Some existing packages, for exmaple search, use the service contract implementation name to determine which contract to call. The search package uses the object_type of the item to index or the name of the full text engine driver to call the service contract.
Some other packages, notifications, acs-authentication, store the impl_id from the acs_sc_impls table in an internal package table to find which service contract to call.
In notifications each notification type is related to the service contract implementation_id.

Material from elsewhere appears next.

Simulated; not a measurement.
{"formula": "CaAg2Ga2", "space_group": "P4/nmm", "property": "orbital make-up of the electronic states", "method": {"name": "r²SCAN, with Löwdin's projections of the states", "program": "our DFT code", "known_error": "In our tests on 61 crystals, our DFT code and VASP agreed within 0.05 eV on a centre and 1 point on a share nine times in ten, but another choice of orbitals often changes a share by 10 to 60% of itself, and typically moves a centre by 0.1 eV, or by 0.3 for an early metal's d and 0.7 for a metal's p."}, "notes": ["Our DFT code projects the states on free atoms' orbitals, made orthogonal by Löwdin's method, and our own script averages over energy, so counts and shares are approximate.", "A shell's centre is the mean energy of the middle 80% of its filled states, over all its element's atoms, and its marks are the means around their 10% and 90% points. Its count includes its share of the bonds, so a formally empty shell has one too.", "Energies are from the Fermi level, and states are counted down to −12 eV, or −17 for Ga 4s and Ga 4p. A shell may have gaps between its marks, so its centre is a mean and needn't be a level. Weight in a distant band can pull a mark far out, and the centre too.", "Densities of states are of both spins, and are converged to about 5%, except beside narrow peaks and in dips. Those at the Fermi level are averaged over about 0.1 eV, so beside a steep edge they take in its tail.", "The rest of the states lies in shells that aren't named, such as most elements' outer s, or in no orbital, as between the atoms. Most metals' empty p shells aren't projected on, so their neighbours' counts and shares take in part of that weight.", "The empty d shell of Ca is projected on for the shares, and not for the counts.", "The d shell of Ca is wide enough to take in part of the neighbours' states, so its weight at the Fermi level can be too high."], "values": {"filled_shells": {"Ag 4d": {"electrons_per_atom": 9.7, "centre_eV": -5.38, "lower_mark_eV": -6.2, "upper_mark_eV": -4.4}, "Ga 4s": {"electrons_per_atom": 1.4, "centre_eV": -6.31, "lower_mark_eV": -8.6, "upper_mark_eV": -1.7}, "Ga 4p": {"electrons_per_atom": 2.6, "centre_eV": -2.59, "lower_mark_eV": -6.4, "upper_mark_eV": -0.3}}, "states_at_the_fermi_level_per_eV_per_atom": 0.44, "mean_states_per_eV_per_atom_in_ranges_from_the_fermi_level": {"−1.5 to 0 eV": 0.41, "−0.3 to 0 eV": 0.43, "0 to 0.3 eV": 0.46, "0 to 1.5 eV": 0.38}, "shares_at_the_fermi_level_percent": {"Ga 4p": 58, "Ca 3d": 20, "Ag 4d": 7, "Ga 4s": 5, "the rest": 11}, "states_at_the_fermi_level_per_eV_per_atom_of_its_element": {"Ca 3d": 0.44, "Ag 4d": 0.075, "Ga 4s": 0.052, "Ga 4p": 0.64}}, "structure": {"origin_choice": 2, "cell": {"a": 4.282, "c": 11.179}, "sites": [["Ca", "2c", 0.25, 0.25, 0.2507], ["Ag", "2a", 0.75, 0.25, 0], ["Ag", "2c", 0.25, 0.25, 0.6378], ["Ga", "2b", 0.75, 0.25, 0.5], ["Ga", "2c", 0.25, 0.25, 0.8641]], "relaxed_in": "r²SCAN", "starting_structure": "a calculated one from the Alexandria database"}, "ground_state": {"method": "r²SCAN", "program": "our DFT code", "energy_above_hull_meV_per_atom": 76, "magnetic_order": "none"}, "notes_on_the_results": {"notes": ["Within 1.5 eV of the Fermi level the density of states, per eV and atom and averaged over about 0.1 eV, is highest (0.49) at −0.45 eV. Within 1.5 eV of the Fermi level it is lowest (0.31) at +1.25 eV."]}, "run_times": {"this_property": ["Our DFT code, r²SCAN single point with density of states, 2 runs (10 atoms, 256 k-points, 1,350-point k-mesh for the density of states): 14 to 36 s each on 16 vCPUs.", "Of these, the runs added for the analysis of the shells (methods run: r²SCAN) used 3.7 vCPU-minutes.", "Of these, the runs added for the analysis of the Fermi level (methods run: r²SCAN) used 9.6 vCPU-minutes.", "A calculation may also rest on runs that weren't added for it."]}}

Table "public.notification_types"
Column | Type | Modifiers
-------------+-------------------------+-----------
type_id | integer | not null
sc_impl_id | integer | not null
short_name | character varying(100) | not null
pretty_name | character varying(200) | not null
description | character varying(2000) |
The auth_authorities table has quite a few service contract impl_ids:
Table "public.auth_authorities"
Column | Type | Modifiers
--------------------------+-------------------------+------------------------
authority_id | integer | not null
short_name | character varying(255) |
pretty_name | character varying(4000) |
help_contact_text | character varying(4000) |
help_contact_text_format | character varying(200) |
enabled_p | boolean | not null default true
sort_order | integer | not null
auth_impl_id | integer |
pwd_impl_id | integer |
forgotten_pwd_url | character varying(4000) |
change_pwd_url | character varying(4000) |
register_impl_id | integer |
register_url | character varying(4000) |
user_info_impl_id | integer |
get_doc_impl_id | integer |
process_doc_impl_id | integer |
batch_sync_enabled_p | boolean | not null default false
I am curious if there is an advantage to either approach. Personally I feel that using the implementation name preserves the interface abstraction more cleanly than storing a primary key from the acs-service-contract tables.